Why would it care about stracing? It was never too slow for me. A "bad" performance might be caused by ex. consistency checking. Benchmarks like these don't tell much - you can't reduce software performance to one number.

> It's DB implementation is utter garbage. It doesn't even organize files by time or really anything useful.

That sounds interesting, can you please elaborate on the internal structure of journald files or link to further documentation? And why would I care if journald handles it for me?

> Why would it care about stracing? It was never too slow for me. A "bad" performance might be caused by ex. consistency checking.
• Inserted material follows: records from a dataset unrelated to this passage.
First-principles data

pristine p(2×2)-reconstructed Si(100) with buckled dimers, surface Si atom (bonded to 3 Si, and to Si of the adsorbate; 0.3 Å below the adsorbate-free surface's top heavy atom) beside reacted SiF4 (split into F3Si (on Si) and F (on Si)), 0.85 nm⁻² coverage | r2SCAN+rVV10 (remark: other products may be lower) | shortest bond length Si-Si 2.35 Å | longest bond length Si-Si 2.42 Å | bond length Si-Si (to the adsorbate) 2.31 Å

crystal	symmetry	functional	softest optical mode frequency at q = 0 (negative if unstable) [cm^-1]
GaAl3N3As	Cm	SevenNet-0 (machine-learned potential)	94.32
Calculated properties

InGaZnO4 [P2/m], Mg_Zn-Si_Ga complex, Ga and Zn ordered in rows, charge +1, C1 symmetry, local vibrational mode: the 3rd highest of 4, mostly of atoms other than the defect's Si; r2SCAN; squared amplitude of the normalised mass-weighted eigenvector on one O atom at a distance of 1.68 Å from the defect Si: 0.61; proportion of the vibrational mode's kinetic energy carried by an O neighbour 1.66 Å away from the Si of the defect (greater share of 2 such neighbours): 0.11; fraction of the mode's kinetic energy on an O atom 1.66 Å from the defect's Si (smaller fraction of 2 such atoms): 0.10; kinetic energy distribution (KED) fraction for the Si atom in the defect: 0.09; squared amplitude of the normalised mass-weighted eigenvector on one O atom at a distance of 1.63 Å from the defect Si: 0.05
amorphous oxide with a metal composition of In:Ga:Zn = 3:1:2, In atom (bonded to 6 O at 2.14 to 2.45 Å), defect-free quenched configuration #2; LAK on r2SCAN geometries (remark: such values missed their lab check, which had only other elements; a learned potential made the glass); ¹¹⁵In NMR quadrupolar coupling parameter C_Q: 218 MHz
gas-phase reaction Ti(OEt)4 + H2 → TiH(OEt)3 + EtOH; PBE0-D3(BJ); absolute value of the TS imaginary frequency: 1104 cm⁻¹; interatomic distance of the breaking hydrogen-hydrogen bond in the transition structure: 1.007 angstrom; Ti···O separation in the TS structure for the bond undergoing scission: 2.044 angstrom; internuclear distance of the partially formed O-H bond in the activated complex: 1.238 angstrom; internuclear distance of the partially formed Ti-H bond in the activated complex: 1.936 angstrom
the aqueous conversion of [RuF2(H2O)4]²⁺ (octahedral, triplet) to [RuF2(H2O)4]²⁺ (octahedral, singlet); ωB97M-V/SMD//B3LYP-D4 with no outer waters (remark: not checked against measurements); ΔG° at 25 °C: 91.9 kJ mol⁻¹
interstitial S solute at the asymmetric 52.2° Σ75 (3 -4 0)/(2 -11 10) boundary in fcc Cu, number 1 of 62 candidate sites, most stable first, ranked by a machine-learned force field, solute areal density 1.04 nm⁻²; r2SCAN (remark: not checked against measurements; the solute changed the boundary's structure); segregation energy, E_seg = E(segregated) − E(most stable site in bulk Cu): -1.09 eV
elementary step Co(CO)2(NO)* → Co(CO)(NO)* + CO* on CoSi(100) with mixed Co/Si termination; optB88-vdW//rev-vdW-DF2 (remark: the same calculation in rev-vdW-DF2 missed its lab check); forward activation barrier from the adsorbed reactant: 0.10 eV
Ti(CH3NCH2) adsorbed on Al-terminated γ-TiAl(110); optB88-vdW//rev-vdW-DF2 (remark: the same calculation in rev-vdW-DF2 missed its lab check); E_f (vs. Ti(s), CH4(g), NH3(g), H2(g)): 1.04 eV
Q³ α-cristobalite SiO2(101) surface (4.9 SiOH nm⁻²), band of the O-H stretch of OH bonded to Si (2 modes per cell) at the reacting site before the step O-H* + Mo(NtBu)2(NMe2)2 → O-Mo(NtBu)2(NMe2)* + HNMe2, in-plane cell area of 1.6 nm²; rev-vdW-DF2 (remark: not checked against measurements); IR intensity per cell from the dynamic dipole normal to the surface: 5.0 km/mol
gas-phase dissociative electron attachment e⁻ + SiMe2Cl2 → SiMe2Cl + Cl⁻; r2SCAN-D4//ωB97X-D3(BJ) (remark: not checked against measurements); thermodynamic threshold energy at 0 K: 1.25 eV
the gas-phase dissociative electron attachment e⁻ + GeH2Me2 → GeHMe2 + H⁻; r2SCAN-D4//ωB97X-D3(BJ) (remark: not checked against measurements); thermodynamic threshold energy at 0 K: 2.82 eV
gaseous Nb(NMe2)5, name: pentakis(dimethylamido)niobium; ωB97X-D3(BJ); zero point energy (ZPE): 11.243 eV
elementary step CH2OH* → CH2* + OH* on TiN(100) with mixed N/Ti termination; harmonic transition-state theory on r2SCAN+rVV10//rev-vdW-DF2 (remark: the same calculation in rev-vdW-DF2 missed its lab check on barriers); decadic logarithm of the forward rate coefficient in s⁻¹ at 200 °C: 6.7; decadic logarithm of the forward rate coefficient in s⁻¹ at 300 °C: 7.9; decadic logarithm of the forward rate coefficient in s⁻¹ at 400 °C: 8.7; log10 of the reverse rate coefficient in s⁻¹ per surface site at 300 °C, for unit coverages of the reacting species: 4.1
bare Mo(110), C atom (bonded to H and 2 C, and to Mo of the surface; C-C 1.43 to 1.45 Å, C-surface Mo 2.58 Å) of intact adsorbed aniline, coverage 0.89 per nm²; PBEsol ΔSCF on r2SCAN+rVV10 geometries (remark: its lab check passed, but had no case like this); C 1s BE (vs. EF, one-point calibration to experiment): 284.72 eV
H-passivated Ge0.875Sn0.125(001)-2×1, except at the reaction site, pseudomorphic to Ge with −1.9% in-plane strain, reaction SiHCl3(g) → SiHCl2* + Cl* (dissociative adsorption) at the two atoms of one dimer (bare Ge and bare Ge), A = 2.56 nm² per surface cell; RPBE//r2SCAN+rVV10 (remark: r2SCAN+rVV10 missed its lab check on barriers; a barrierless path may exist; one random arrangement of the alloy); activation barrier relative to the adsorbed state: 0.59 eV; ETS relative to separated reactants: 0.77 eV; reverse barrier height Eb,rev: 1.36 eV; effective energy barrier (largest climb from any state to any later state on the path): 0.77 eV
the gas-phase dissociative electron attachment e⁻ + BrCl → Br + Cl⁻; r2SCAN-D4//ωB97X-D3(BJ) (remark: not checked against measurements); thermodynamic threshold energy at 0 K: -1.33 eV
HfZrO4 [Pc], La on Zr's site, polar orthorhombic phase, Hf and Zr in alternate (001) planes, charge +1, spin 1, about C1 symmetry, nucleus: O with 1 Zr at 2.02 Å, 1 Hf at 2.13 Å, 1 O at 2.31 Å and 1 La at 2.51 Å, 2.31 Å from the atom with the most spin; DD-PBE0 on HSE06 geometries (remark: a lower, rearranged state exists; the defect's images may have set the spin's place); a_iso(¹⁷O): -20.2 MHz; uniaxial hyperfine constant b of the oxygen-17 nucleus (A∥ = a + 2b): -28.7 MHz; oxygen-17 quadrupole coupling constant (QCC): -5.80 MHz; spin-up minus spin-down electron count in the atom's Voronoi cell: 0.356 electrons
2×1-reconstructed Si(001), otherwise H-terminated, reaction SiCl3* + H* → SiCl2* + HCl(g) (elimination from an adsorbed fragment; the group's Cl leaves with the other site's H, and its Si atom bonds to that site) at neighbouring atoms of two dimers in one row (Ge-SiCl3 and Ge-H), A = 2.36 nm² per surface cell; HSE06-D3(BJ)//r2SCAN+rVV10 (remark: not checked against measurements); barrier height: 2.94 eV; Ea,rev (from adsorbed products): 1.30 eV
N dangling bond (backed by two Si) with added H near the interface of SiO2 on Si3N4 (model 2), z = 0.9 Å into amorphous Si3N4, with z = 0 at interface 2; HSE06 (remark: one site in one model); net spin moment, q = 0: 0.00 Bohr magnetons
Si(100)-2×1:H, with a single H on every dimer atom, reaction Si2H6 → SiH2(SiH3)* + H* (opening one of the surface's Si-Si bonds), A = 1.18 nm² per cell; optB88-vdW//r2SCAN+rVV10 (remark: not checked against measurements); reaction energy from the separated reactants to the adsorbed products: -0.50 eV
clean NiSi(010) (Pnma setting, b the shortest axis), Cl atom (bonded to Si of the surface) of reacted MoOCl4 (split into Cl3MoO (on Ni and Si) and Cl (on Si)), areal coverage of 0.89 per square nanometer; r2SCAN+rVV10 (remark: the thin slab distorts; the surface is metastable, as it has a lower form; other products may be lower); chlorine–silicon bond distance to the surface: 2.08 angstrom; z − z(top heavy atom of the adsorbate-free surface): 2.0 angstrom
amorphous oxide with a metal composition of In:Ga:Zn = 2:1:3, O atom (bonded to 3 In and 1 Zn; 2.80 Å from the defect) at an O vacancy holding one H (charge +1; as H on metal; the missing O was bonded to 2 In and 1 Zn; nearest metals Zn at 1.8 Å, In at 2.0 Å, In at 2.3 Å, In at 3.3 Å and Zn at 3.5 Å); r2SCAN (remark: such values missed their lab check; a learned potential made the glass); ¹⁷O C_Q: 1.82 MHz; electric field gradient asymmetry parameter: 0.52
AbA/CaC/AcA-stacked 3-layer MoSe2, site order: bottom to top, uppercase = anion; optB86b-vdW (remark: not checked against measurements); a (fixed at the monolayer value): 3.291 angstrom; binding energy per interface between layers: 25.13 meV Å⁻²; electrostatic potential difference (vacuum above minus vacuum below): 52.1 mV; out-of-plane polarization P_2D (positive upward): 0.461 pC/m
Ga in place of one Pd atom 4.5 Å below the Pd(111) surface; rev-vdW-DF2; Ga height above the topmost atoms of the clean surface: -4.51 angstrom; Ga offset from the lattice site: 0.00 angstrom; distance between Ga and the closest Pd atom: 2.72 angstrom; atoms-in-molecules (AIM) charge of gallium: 0.71 e; maximum host-atom displacement: 0.04 angstrom
surface dissociation step CH3CHCH2* + * → CH2CHCH2* + H* on Co/Si-terminated CoSi2(110); optB88-vdW//rev-vdW-DF2 (remark: not checked against measurements); ΔE_rxn (species adsorbed separately): 0.59 eV
single K atom on freestanding monolayer 1H-MoS2 with one Mo and three adjacent S atoms removed from the upper face; r2SCAN+rVV10 (remark: not checked against measurements); penetration barrier from above, relative to the landing site: 3.50 eV; permeation barrier through the sheet from the lower side, relative to the adsorption site where the atom lands: 3.51 eV
tetragonal (P4mm) PbTiO3(001) sandwiched between SrO-terminated SrRuO3(001) electrodes under short-circuit conditions, 17 cation planes thick, ending in TiO2, cubic perovskite SrRuO3 strained to fit the film, abrupt single-domain model, with Zr in place of all the outermost cations at its top interface, polarized toward the top interface, planes counted from the interface that the polarization points away from; r2SCAN+rVV10 (remark: not checked against measurements); mean net Bader charge on the cations of cation layer 7: 2.31 e; mean net Bader charge on the cations of cation layer 8: 1.44 e; mean net Bader charge on the cations of cation layer 9: 2.31 e; mean net Bader charge on the cations of cation layer 10: 1.44 e; mean net Bader charge on the cations of cation layer 11: 2.31 e; mean net Bader charge on the cations of cation layer 12: 1.44 e
the gas-phase ion-pair formation e⁻ + Mo(MeCp) → Mo⁺ + MeCp⁻ + e⁻; CCSD(T)//ωB97X-D3(BJ) (remark: not checked against measurements); thermodynamic threshold energy at 0 K: 7.70 eV
wurtzite GaN [P63mc], N_i-N_i complex, most stable configuration of each charge state; HSE06 (remark: not checked against measurements); formation energy relative to the unstrained crystal at -1.5% hydrostatic volume strain, defect charge 0: 365 meV; formation energy relative to the unstrained crystal at +1.5% hydrostatic volume strain, defect charge 0: -356 meV; change in defect formation energy at -2% biaxial strain in the (001) plane for charge state 0: 658 meV; change in defect formation energy at +2% biaxial strain in the (001) plane for charge state 0: -642 meV; formation enthalpy change of the defect in charge state 0 with uniaxial loading along [100] to -1% strain, preferred orientation: 14 meV; formation enthalpy change of the defect in charge state 0 with uniaxial loading along [100] to +1% strain, preferred orientation: -176 meV
AuAl2 [Fm-3m], fluorite, sheared on the (001) plane in the [100] direction, all other stresses relaxed to zero; RPBE (remark: not checked against measurements; the structure may change to another form before the highest stress); engineering shear strain γ at the ideal shear strength: 17.5 %
substitutional Ta on the Ni site at the Σ5(310)[001] symmetric tilt grain boundary of CsCl-type NiAl, with 3.86 solute atoms per square nanometre; PBEsol + Landauer transport (remark: the same calculation in r2SCAN missed its lab check on pure metals' clean boundaries; may not be converged); increase in resistance-area product over the clean boundary: 0.484 fΩ m²; resistance–area product (RA): 1.04 fΩ m²; electron reflection coefficient R (mean): 51.1 %; Landauer conductance per unit cross-sectional area: 0.4919 ×10¹⁵ S/m²
single bromine solute atom on a substitutional site 0.7 Å below the (10-10) surface of ruthenium, off-site relaxation of Br; r2SCAN+rVV10 on rescaled rev-vdW-DF2 geometries (remark: the same calculation in rev-vdW-DF2 missed its lab check on pure metals); reaction energy for substituting Br for Ru, consuming HBr(g) and yielding ½ H2(g) and Ru(s): -0.86 eV; energy change on moving the impurity to this site from an equivalent site 4.6 Å below the surface: -5.53 eV
regular Si-O bond near the interface of Si4O5N2 on Si(001), 0.7 Å into the Si from interface 1, total charge 0, reaction: Si-O + H2 → Si-H + H-O; r2SCAN + harmonic transition-state theory (remark: one path at one site in one model; only H's modes are counted; no tunnelling; not checked against measurements); hydrogen-to-deuterium isotope effect on the forward reaction rate at 125 °C: 1.6; hydrogen-to-deuterium isotope effect on the forward reaction rate at 400 °C: 1.6; hydrogen/deuterium rate ratio of the back reaction at 125 °C: 2.8; hydrogen/deuterium rate ratio of the back reaction at 400 °C: 1.9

Benchmarks like these don't tell much - you can't reduce software performance to one number.

Well, I was routinely getting multi-second wait for operations like systemctl status servicename which is not something rare, because it didn't even kept the pointer to file that has last few lines of app's logs. It's not just benchmarks

It also trashes cache with hundreds of MBs of logs instead of stuff apps running on server actually needs. An equivalent of "tail -f" can go thru hundreds of megabytes of binary logs.
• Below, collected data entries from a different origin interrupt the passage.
Computed values

formula & symmetry & system & functional & result \\
\hline
Y$_{3}$PbC & Pm$\bar{3}$m & - & DFT (PBEsol) & DOS near E$_{F}$ (about ±0.2 eV) 0.465 states/eV per atom \\
PtNiGe$_{2}$ & Pmc2$_{1}$ & under uniaxial strain of +2.4% in the [010] direction & DFT (PBEsol) & DOS near E$_{F}$ (about ±0.2 eV) 0.302 states/eV per atom; strain energy 3.593 meV per atom; uniaxial stress σ (positive in tension) 3.276 GPa \\
Ba$_{2}$InVO$_{6}$ & P4/mmm & at the lattice parameters of Ba$_{2}$InNbO$_{6}$ & r2SCAN meta-GGA & DOS near E$_{F}$ (about ±0.2 eV) 0.093 states/eV per atom \\
PdWS$_{2}$Se$_{2}$ & P2/m & - & DFT-LDA & DOS near E$_{F}$ (about ±0.2 eV) 0.558 states/eV per atom \\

I don't have a negative experience with journald file format. That said, the format is documented here:

https://systemd.io/JOURNAL_FILE_FORMAT/

On the other hand I agree that journald seems to call open syscall more often than I would originally expect, which can be a problem for some edge cases[1], but I don't consider this to be a real problem.

[1] https://blog.marbu.eu/posts/2022-11-20-ebpf-journald/

The problem is:

If cache is hot, you have hundreds of MBs of systemd logs littering your buffer cache, while it could be used for something more useful

If cache is cold simple operations like systemctl status take up to tens of seconds, especially on loaded servers. Example:

    # time systemctl status influxdb >/dev/null

    real 0m11.913s
    user 0m0.013s
    sys 0m0.531s
It doesn't even keep index of "last file where app wrote logs" which causes above.
But this buffer cache usage is caused by readers/clients checking logs for some reason, not logging itself, right? I see no significant difference compared to syslog here: if I grep all logs for something, it will also place these logs into buffer cache.

Your example with dropping cache and running systemctl status is indeed interesting, 11s looks like too much. But it's a number without a context, and I wonder how big a problem this actually is. I haven't noticed it myself before.

> It doesn't even keep index of "last file where app wrote logs" which causes above.

While I definitely see some room for optimization, I'm not sure what you mean here: journald uses one active journald database file, there should not be a problem with figuring out where the file is, should it?